→ Task to complete
What are the lines, copied exactly, from the one containing "Ir 2.735 0 0" through the last line of the records below, both included?

→ Information supplied
Tetragonal HfCrIr6 from first principles

This crystal was modelled from TiCrIr6 (P4/mmm) by replacing Ti by Hf.

We optimised the atoms and lattice with plane-wave PBEsol in VASP, keeping the symmetry. We then ran the hybrid HSE06 (our DFT code) on the result.

Computing times, on virtual CPUs of a shared AMD EPYC server
Method | k-points | One run
PBEsol (VASP) | 7×7×9 | not given
mTASK (VASP) | 7×7×9 | not given
r2SCAN (our DFT code) | 7×7×9 | 2.4 min on 2 CPUs
HSE06 (our DFT code) | 6×6×7 | 54 s on 8 CPUs
PBEsol+DMFT (w2dynamics) | 10×8×8 | not given
One run is the wall time to compute the 8-atom cell from scratch, at fixed geometry with those k-points, plus any analysis of its bands, orbitals and charges, which differs between methods. DMFT's k-points and times are for primitive cells, which can have fewer atoms, and one run covers its bands and all the iterations of its loop.

The anisotropy is the energy with the spins across an axis, as a mean over such directions, less that with them along it. Here that axis is the crystal's main axis of symmetry. It is the spin-orbit part alone, with no dipolar or shape energy, for a perfectly ordered crystal at 0 K, from the magnetic force theorem on a finer k-mesh than the one listed (in the first method, 12×12×17). In tests on 17 metals, PBEsol gave the measured sign for 16, but came within a factor of two for only 10. HSE06 tends to make a metal's bands too wide and its moments too large, so a GGA is often nearer to measurement. Bulk HfCrIr6 was computed with parallel spins. At its relaxed geometry under PBEsol, one antiparallel start ends within 15 meV per magnetic atom, so the true order is left open.

The crystal is tetragonal (P4/mmm). Its primitive cell in extended XYZ format, in Å:
8
Lattice="5.4707 0 0 0 5.4707 0 0 0 3.8221" pbc="T T T"
Hf 0 0 0
Cr 2.735 2.735 0
Ir 0 2.735 0
Ir 2.735 0 0
Ir 1.428 1.428 1.911
Ir 4.043 4.043 1.911
Ir 4.043 1.428 1.911
Ir 1.428 4.043 1.911

Formation energy (eV/atom): PBEsol gives −0.479
Spin moment per atom (μB): PBEsol gives 0.07, HSE06 gives 0.19
Volume per atom (Å³): PBEsol gives 14.30
Magnetocrystalline anisotropy (positive for an easy axis), in meV/atom: PBEsol gives −0.155

It has no band gap in PBEsol, and the states at the Fermi level are mainly Ir d and Cr d. It has none in HSE06 either. In our DFT code, PBEsol gives a magnetocrystalline anisotropy (positive for an easy axis) of −0.134 meV/atom. With levels on about a quarter more k-points along each axis than its usual fine mesh, PBEsol gives a magnetocrystalline anisotropy (positive for an easy axis) of −0.130 meV/atom. LDA in our DFT code disagrees on the magnetocrystalline anisotropy (positive for an easy axis), giving −0.039 meV/atom. Dynamical mean-field theory (PBEsol+DMFT in w2dynamics; U = 4.5 eV and J = 0.7 eV on Cr d) describes the paramagnet at 600 K. Such results depend on U and J. The paramagnet is a Fermi liquid. It has a mass enhancement of 1.2 and no large unscreened d moment.

At 0 K, PBEsol in our DFT code finds no imaginary vibration at the zone centre.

→ Exercise result
Ir 2.735 0 0
Ir 1.428 1.428 1.911
Ir 4.043 4.043 1.911
Ir 4.043 1.428 1.911
Ir 1.428 4.043 1.911

Formation energy (eV/atom): PBEsol gives −0.479
Spin moment per atom (μB): PBEsol gives 0.07, HSE06 gives 0.19
Volume per atom (Å³): PBEsol gives 14.30
Magnetocrystalline anisotropy (positive for an easy axis), in meV/atom: PBEsol gives −0.155

It has no band gap in PBEsol, and the states at the Fermi level are mainly Ir d and Cr d. It has none in HSE06 either. In our DFT code, PBEsol gives a magnetocrystalline anisotropy (positive for an easy axis) of −0.134 meV/atom. With levels on about a quarter more k-points along each axis than its usual fine mesh, PBEsol gives a magnetocrystalline anisotropy (positive for an easy axis) of −0.130 meV/atom. LDA in our DFT code disagrees on the magnetocrystalline anisotropy (positive for an easy axis), giving −0.039 meV/atom. Dynamical mean-field theory (PBEsol+DMFT in w2dynamics; U = 4.5 eV and J = 0.7 eV on Cr d) describes the paramagnet at 600 K. Such results depend on U and J. The paramagnet is a Fermi liquid. It has a mass enhancement of 1.2 and no large unscreened d moment.

At 0 K, PBEsol in our DFT code finds no imaginary vibration at the zone centre.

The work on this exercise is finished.